### Task requirements:
Look through the records below for the line with "First-principles data". Return that line and each one after it up to and including the line with "0.146 and a refractive index of 2.183.", exactly.

%%

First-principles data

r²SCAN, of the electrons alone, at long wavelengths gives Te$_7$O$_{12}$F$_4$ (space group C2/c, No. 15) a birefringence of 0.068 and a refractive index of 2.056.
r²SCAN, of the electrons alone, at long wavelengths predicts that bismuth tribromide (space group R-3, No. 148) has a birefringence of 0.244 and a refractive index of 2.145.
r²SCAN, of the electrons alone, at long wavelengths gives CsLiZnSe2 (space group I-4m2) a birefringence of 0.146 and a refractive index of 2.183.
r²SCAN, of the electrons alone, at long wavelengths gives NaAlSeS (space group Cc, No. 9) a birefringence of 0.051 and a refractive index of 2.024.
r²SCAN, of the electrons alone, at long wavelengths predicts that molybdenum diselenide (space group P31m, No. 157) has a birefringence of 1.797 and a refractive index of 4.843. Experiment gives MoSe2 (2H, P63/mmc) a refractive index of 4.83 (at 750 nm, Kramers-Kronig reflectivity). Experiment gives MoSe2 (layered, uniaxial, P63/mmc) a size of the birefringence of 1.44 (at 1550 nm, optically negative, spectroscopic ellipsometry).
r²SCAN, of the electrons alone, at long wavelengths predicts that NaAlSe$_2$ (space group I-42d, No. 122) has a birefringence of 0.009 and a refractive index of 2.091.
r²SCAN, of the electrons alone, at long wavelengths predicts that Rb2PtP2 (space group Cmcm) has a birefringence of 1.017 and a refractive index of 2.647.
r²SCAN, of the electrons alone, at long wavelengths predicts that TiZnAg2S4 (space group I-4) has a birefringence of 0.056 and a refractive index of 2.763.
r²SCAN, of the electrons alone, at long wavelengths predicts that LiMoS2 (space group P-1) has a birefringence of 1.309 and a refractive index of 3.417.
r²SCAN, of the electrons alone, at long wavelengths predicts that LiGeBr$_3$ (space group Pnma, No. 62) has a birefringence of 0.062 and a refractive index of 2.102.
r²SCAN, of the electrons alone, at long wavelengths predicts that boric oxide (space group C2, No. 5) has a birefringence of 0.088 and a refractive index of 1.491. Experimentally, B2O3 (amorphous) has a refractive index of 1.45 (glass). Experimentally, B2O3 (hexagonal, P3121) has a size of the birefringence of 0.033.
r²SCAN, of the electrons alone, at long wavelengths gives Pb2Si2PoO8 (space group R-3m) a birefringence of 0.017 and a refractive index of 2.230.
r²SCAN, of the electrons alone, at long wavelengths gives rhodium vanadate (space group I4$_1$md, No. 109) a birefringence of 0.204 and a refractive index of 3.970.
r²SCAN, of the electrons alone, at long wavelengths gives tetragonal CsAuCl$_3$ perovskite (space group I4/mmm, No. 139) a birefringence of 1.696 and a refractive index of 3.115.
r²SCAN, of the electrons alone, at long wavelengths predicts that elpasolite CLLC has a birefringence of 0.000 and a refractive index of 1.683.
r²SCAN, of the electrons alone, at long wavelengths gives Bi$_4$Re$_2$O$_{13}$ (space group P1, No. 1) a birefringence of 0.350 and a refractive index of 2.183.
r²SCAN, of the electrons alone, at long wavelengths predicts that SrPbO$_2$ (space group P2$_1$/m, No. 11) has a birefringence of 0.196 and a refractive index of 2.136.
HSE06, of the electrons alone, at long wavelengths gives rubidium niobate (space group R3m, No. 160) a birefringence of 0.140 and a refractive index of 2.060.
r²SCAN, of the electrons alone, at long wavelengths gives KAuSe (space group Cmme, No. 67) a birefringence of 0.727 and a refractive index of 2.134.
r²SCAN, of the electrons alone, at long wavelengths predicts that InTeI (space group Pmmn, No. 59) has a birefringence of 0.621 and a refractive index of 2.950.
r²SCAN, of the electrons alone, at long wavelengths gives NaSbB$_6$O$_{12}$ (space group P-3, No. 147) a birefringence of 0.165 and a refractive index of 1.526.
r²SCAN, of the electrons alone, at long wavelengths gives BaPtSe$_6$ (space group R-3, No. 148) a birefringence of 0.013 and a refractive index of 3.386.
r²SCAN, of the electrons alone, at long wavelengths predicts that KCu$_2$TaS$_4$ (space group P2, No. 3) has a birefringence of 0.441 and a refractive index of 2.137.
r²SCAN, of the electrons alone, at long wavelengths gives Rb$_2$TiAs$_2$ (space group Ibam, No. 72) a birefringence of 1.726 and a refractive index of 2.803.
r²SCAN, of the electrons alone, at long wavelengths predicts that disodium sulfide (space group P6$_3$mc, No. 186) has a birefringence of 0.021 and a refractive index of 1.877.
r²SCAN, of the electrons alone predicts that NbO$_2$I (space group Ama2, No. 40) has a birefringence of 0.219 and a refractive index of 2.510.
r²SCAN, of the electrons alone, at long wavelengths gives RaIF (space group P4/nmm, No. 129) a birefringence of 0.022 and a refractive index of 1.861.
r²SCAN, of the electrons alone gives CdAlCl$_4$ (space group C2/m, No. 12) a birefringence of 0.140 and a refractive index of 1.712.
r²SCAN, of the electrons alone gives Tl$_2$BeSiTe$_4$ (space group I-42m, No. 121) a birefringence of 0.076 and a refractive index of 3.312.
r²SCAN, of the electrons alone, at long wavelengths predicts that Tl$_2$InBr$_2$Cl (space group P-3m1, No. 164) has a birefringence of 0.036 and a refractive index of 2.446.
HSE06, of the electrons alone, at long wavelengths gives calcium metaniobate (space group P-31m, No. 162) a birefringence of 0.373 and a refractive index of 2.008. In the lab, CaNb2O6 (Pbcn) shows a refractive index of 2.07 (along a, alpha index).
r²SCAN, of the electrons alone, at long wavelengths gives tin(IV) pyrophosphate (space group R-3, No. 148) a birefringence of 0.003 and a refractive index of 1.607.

%%
%%

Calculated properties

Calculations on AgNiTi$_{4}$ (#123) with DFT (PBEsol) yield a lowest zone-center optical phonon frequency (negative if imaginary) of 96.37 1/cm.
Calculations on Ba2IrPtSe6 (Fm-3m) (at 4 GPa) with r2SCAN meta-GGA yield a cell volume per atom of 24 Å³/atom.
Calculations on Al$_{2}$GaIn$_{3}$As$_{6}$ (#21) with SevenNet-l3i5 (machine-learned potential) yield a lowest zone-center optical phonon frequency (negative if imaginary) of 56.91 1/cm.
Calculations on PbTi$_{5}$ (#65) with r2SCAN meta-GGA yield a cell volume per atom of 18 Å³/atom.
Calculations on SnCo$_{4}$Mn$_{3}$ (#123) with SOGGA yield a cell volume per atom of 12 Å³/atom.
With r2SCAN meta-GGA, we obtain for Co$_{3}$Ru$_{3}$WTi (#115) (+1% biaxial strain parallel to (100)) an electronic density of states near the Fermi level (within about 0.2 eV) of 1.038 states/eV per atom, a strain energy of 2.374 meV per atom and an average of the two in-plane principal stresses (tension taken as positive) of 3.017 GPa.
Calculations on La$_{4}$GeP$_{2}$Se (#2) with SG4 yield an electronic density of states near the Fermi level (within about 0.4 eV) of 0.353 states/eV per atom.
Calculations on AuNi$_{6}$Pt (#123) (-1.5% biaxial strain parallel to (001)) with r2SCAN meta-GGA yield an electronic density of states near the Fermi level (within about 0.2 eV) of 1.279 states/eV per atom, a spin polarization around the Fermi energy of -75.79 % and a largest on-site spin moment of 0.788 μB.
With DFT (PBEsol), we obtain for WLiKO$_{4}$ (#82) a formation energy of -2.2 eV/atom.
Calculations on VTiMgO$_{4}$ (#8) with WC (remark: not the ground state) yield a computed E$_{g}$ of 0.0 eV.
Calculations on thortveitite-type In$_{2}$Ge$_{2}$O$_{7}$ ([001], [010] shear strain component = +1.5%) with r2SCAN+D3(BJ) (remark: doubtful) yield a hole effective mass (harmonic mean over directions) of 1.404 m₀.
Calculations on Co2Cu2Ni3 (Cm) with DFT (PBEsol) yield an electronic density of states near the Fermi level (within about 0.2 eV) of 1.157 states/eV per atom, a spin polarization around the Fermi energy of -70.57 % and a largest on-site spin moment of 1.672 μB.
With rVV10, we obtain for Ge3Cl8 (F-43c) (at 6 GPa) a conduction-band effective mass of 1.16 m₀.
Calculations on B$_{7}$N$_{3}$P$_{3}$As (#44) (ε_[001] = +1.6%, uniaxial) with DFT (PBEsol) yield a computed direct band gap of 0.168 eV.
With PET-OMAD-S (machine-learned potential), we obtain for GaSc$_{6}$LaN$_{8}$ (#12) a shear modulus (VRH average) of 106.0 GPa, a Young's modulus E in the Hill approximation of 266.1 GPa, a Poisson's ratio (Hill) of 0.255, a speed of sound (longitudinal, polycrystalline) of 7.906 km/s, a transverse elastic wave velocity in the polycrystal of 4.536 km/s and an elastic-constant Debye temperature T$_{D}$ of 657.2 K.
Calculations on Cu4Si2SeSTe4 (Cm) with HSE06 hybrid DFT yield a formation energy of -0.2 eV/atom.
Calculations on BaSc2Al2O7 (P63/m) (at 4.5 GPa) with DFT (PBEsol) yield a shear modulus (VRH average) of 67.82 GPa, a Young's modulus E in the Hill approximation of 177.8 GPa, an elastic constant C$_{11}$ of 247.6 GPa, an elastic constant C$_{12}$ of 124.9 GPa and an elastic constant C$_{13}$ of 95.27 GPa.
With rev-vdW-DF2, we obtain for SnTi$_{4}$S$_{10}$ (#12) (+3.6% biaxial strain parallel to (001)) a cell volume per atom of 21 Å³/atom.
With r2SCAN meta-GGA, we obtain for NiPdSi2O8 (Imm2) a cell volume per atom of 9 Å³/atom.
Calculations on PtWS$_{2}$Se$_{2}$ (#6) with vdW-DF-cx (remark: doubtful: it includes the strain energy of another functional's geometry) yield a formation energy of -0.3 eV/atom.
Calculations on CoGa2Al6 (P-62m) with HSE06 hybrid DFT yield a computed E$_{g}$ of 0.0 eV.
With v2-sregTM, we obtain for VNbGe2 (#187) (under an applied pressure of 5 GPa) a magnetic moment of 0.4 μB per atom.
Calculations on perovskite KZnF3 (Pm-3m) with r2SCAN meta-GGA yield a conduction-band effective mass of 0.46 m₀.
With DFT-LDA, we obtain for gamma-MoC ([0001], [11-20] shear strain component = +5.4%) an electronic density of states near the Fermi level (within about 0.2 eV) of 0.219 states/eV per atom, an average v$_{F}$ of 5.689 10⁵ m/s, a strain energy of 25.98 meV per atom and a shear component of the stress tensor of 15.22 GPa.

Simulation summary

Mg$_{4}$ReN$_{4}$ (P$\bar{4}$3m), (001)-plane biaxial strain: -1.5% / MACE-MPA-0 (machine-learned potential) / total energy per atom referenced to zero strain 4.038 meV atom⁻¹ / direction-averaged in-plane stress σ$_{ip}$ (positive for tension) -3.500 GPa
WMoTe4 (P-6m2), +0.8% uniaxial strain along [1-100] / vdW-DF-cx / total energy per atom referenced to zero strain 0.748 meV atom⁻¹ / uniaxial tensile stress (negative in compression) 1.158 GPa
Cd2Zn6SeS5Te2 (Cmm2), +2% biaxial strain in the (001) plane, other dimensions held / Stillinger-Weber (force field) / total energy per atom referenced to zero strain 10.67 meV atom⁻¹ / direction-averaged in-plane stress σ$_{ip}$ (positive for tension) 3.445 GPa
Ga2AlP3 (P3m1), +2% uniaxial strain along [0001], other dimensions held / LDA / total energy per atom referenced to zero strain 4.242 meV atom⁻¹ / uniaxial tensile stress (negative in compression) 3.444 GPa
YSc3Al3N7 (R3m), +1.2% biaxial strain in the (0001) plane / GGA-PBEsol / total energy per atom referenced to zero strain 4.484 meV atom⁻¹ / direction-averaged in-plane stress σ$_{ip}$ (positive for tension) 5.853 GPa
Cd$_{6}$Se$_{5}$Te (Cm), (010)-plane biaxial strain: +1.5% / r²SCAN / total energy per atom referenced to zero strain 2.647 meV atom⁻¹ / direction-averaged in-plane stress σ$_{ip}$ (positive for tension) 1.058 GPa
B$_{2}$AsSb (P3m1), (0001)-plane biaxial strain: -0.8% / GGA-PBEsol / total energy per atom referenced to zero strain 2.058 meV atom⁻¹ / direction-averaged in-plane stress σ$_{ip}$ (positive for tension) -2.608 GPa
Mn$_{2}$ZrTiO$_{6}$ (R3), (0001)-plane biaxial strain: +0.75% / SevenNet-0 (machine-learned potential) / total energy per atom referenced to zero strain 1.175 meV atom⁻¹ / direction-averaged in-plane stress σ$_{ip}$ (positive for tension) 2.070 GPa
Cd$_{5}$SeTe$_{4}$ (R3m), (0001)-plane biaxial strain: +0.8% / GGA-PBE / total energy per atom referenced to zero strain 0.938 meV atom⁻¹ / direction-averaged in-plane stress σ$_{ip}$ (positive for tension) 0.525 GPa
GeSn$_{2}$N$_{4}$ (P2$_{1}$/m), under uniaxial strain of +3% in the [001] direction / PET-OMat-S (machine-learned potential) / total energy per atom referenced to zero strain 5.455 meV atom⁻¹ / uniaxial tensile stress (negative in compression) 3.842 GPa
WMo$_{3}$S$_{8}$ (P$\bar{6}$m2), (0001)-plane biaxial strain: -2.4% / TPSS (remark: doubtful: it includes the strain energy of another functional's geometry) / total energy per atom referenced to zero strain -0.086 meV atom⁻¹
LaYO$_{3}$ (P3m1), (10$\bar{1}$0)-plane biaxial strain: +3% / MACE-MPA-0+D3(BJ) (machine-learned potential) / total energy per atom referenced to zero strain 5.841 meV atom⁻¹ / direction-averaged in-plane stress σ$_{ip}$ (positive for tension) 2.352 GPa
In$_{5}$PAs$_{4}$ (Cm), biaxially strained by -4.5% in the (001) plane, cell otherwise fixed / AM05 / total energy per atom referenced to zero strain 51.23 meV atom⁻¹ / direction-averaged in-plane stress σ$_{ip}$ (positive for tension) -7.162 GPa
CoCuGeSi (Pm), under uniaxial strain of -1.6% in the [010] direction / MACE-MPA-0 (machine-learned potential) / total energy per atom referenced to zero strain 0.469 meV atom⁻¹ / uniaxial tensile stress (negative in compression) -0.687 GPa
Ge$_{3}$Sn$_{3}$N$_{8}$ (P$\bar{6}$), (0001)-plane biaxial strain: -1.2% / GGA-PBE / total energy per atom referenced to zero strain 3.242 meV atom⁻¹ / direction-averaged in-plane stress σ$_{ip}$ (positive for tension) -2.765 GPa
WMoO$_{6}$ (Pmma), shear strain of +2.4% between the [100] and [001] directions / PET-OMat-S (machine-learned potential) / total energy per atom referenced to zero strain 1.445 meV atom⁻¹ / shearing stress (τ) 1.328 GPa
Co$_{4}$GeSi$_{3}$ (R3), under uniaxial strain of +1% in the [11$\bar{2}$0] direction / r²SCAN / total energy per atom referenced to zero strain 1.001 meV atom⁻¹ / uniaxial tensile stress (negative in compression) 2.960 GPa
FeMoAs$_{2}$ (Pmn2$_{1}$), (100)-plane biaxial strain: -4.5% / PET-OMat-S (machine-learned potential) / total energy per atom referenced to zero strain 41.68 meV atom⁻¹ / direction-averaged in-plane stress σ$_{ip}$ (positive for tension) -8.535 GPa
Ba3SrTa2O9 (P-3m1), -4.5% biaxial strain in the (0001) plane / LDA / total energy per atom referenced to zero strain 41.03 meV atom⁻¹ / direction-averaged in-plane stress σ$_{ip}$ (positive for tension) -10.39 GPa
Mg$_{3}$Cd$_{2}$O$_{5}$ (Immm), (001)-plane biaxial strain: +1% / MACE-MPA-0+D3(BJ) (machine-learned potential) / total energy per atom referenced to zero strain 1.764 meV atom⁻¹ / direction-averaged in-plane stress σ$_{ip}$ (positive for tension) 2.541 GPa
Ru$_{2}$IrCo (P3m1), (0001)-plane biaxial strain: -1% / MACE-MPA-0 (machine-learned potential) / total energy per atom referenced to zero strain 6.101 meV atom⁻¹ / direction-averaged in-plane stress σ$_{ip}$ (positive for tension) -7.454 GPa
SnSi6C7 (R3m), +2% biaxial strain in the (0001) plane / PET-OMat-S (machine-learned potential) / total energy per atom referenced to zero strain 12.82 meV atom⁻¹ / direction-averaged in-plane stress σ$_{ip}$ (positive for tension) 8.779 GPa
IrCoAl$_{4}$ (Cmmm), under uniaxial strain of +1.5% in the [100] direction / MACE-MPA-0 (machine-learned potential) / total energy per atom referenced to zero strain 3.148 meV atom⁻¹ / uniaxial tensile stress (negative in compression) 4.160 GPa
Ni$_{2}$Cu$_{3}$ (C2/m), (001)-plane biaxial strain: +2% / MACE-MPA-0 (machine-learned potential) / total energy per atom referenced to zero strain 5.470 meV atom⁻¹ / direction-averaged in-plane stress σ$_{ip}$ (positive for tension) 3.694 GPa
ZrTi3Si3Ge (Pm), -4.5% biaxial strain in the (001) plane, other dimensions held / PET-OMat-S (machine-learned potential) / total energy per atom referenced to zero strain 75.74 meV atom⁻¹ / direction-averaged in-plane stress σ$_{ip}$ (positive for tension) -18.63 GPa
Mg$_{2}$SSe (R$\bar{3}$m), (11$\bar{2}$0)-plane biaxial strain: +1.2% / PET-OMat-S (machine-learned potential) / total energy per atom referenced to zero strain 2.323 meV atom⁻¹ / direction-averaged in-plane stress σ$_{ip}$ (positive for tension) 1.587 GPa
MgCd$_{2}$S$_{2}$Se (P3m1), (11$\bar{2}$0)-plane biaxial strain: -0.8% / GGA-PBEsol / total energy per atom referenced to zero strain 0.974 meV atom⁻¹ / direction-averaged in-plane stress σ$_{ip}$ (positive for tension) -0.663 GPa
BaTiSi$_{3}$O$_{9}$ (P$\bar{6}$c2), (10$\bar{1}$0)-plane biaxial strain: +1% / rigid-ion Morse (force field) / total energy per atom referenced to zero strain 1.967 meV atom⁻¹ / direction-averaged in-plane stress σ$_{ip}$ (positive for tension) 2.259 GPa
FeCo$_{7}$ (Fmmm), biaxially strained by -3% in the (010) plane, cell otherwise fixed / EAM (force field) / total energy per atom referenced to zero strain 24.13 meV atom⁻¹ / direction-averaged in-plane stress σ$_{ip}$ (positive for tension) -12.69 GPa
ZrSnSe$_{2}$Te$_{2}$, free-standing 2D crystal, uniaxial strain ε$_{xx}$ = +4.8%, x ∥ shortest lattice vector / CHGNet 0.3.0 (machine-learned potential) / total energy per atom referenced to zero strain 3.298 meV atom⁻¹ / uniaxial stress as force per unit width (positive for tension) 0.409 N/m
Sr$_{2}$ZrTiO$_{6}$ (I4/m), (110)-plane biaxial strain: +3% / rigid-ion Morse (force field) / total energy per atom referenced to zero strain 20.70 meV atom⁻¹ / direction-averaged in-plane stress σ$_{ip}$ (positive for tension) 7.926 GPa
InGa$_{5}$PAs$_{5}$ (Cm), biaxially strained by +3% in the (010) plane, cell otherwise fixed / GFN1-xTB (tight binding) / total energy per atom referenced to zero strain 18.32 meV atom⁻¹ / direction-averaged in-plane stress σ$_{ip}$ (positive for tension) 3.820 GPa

%%
%%

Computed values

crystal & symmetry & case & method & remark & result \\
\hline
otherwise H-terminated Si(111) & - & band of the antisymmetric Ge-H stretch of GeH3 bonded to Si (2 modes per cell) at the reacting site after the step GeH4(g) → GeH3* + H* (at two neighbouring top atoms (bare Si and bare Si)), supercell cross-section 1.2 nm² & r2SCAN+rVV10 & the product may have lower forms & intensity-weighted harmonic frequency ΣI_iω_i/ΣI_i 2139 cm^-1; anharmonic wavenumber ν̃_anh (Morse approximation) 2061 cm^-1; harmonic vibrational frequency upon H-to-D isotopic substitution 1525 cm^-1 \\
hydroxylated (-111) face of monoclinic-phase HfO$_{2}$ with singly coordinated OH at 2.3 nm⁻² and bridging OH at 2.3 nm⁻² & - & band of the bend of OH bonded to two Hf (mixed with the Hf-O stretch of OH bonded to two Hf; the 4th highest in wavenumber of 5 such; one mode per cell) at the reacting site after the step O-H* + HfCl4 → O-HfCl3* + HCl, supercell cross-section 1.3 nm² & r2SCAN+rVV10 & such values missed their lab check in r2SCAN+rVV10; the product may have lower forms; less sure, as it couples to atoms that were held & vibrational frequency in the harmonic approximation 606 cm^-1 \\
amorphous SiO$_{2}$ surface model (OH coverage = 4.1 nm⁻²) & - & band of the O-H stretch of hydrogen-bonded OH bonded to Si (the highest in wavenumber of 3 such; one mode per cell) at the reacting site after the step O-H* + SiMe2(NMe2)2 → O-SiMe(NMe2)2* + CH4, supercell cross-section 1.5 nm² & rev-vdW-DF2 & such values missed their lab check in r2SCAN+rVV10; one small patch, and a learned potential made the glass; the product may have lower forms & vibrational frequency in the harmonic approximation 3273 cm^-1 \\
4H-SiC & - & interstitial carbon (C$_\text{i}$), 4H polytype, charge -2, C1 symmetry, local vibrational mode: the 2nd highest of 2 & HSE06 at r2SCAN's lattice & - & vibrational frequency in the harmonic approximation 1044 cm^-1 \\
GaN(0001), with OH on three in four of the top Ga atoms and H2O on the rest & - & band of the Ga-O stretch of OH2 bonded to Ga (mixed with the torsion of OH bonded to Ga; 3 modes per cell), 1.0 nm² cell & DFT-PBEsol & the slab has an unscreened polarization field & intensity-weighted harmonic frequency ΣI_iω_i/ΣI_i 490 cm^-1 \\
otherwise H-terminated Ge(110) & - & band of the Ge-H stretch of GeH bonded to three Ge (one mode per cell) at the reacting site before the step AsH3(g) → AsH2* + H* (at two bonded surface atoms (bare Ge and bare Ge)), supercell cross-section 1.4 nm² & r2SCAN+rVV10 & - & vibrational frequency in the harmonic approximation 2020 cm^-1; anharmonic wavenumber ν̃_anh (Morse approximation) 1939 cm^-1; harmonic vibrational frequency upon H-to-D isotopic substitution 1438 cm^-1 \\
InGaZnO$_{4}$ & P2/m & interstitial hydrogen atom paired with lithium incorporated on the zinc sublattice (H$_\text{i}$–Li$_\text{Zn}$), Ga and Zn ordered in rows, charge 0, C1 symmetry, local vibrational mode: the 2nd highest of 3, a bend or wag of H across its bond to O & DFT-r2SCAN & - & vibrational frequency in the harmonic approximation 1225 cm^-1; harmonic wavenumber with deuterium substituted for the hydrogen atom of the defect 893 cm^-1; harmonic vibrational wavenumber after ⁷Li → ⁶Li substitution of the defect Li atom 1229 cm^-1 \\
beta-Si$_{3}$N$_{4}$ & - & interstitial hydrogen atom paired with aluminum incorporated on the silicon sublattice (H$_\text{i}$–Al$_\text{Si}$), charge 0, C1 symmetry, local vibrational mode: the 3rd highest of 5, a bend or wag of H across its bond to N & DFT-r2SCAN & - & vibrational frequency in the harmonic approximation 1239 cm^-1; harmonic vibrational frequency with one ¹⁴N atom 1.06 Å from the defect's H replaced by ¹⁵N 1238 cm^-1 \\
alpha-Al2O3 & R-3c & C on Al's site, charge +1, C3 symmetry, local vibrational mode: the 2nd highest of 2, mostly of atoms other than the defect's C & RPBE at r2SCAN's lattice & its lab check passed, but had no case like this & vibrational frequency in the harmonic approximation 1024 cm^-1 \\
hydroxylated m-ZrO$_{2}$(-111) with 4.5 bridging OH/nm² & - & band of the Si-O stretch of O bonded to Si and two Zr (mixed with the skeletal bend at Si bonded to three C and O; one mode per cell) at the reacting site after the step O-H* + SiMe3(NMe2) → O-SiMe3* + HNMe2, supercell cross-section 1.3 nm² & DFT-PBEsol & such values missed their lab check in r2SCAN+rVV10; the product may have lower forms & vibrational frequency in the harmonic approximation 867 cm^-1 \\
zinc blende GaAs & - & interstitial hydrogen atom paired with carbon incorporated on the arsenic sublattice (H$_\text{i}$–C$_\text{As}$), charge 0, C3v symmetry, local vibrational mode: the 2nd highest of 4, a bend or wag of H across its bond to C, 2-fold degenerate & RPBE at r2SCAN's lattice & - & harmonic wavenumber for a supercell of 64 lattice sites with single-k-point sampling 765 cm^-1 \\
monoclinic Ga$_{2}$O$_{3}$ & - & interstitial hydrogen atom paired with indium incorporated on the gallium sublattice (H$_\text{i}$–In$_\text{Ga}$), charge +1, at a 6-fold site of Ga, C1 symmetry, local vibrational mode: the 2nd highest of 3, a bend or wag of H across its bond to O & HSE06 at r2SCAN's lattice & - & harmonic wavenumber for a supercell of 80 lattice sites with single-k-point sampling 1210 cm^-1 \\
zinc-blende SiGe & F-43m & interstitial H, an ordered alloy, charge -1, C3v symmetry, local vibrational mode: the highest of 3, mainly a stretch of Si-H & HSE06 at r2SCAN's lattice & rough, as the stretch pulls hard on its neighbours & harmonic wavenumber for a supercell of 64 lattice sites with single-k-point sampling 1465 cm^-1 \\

%%

### Result below:
First-principles data

r²SCAN, of the electrons alone, at long wavelengths gives Te$_7$O$_{12}$F$_4$ (space group C2/c, No. 15) a birefringence of 0.068 and a refractive index of 2.056.
r²SCAN, of the electrons alone, at long wavelengths predicts that bismuth tribromide (space group R-3, No. 148) has a birefringence of 0.244 and a refractive index of 2.145.
r²SCAN, of the electrons alone, at long wavelengths gives CsLiZnSe2 (space group I-4m2) a birefringence of 0.146 and a refractive index of 2.183.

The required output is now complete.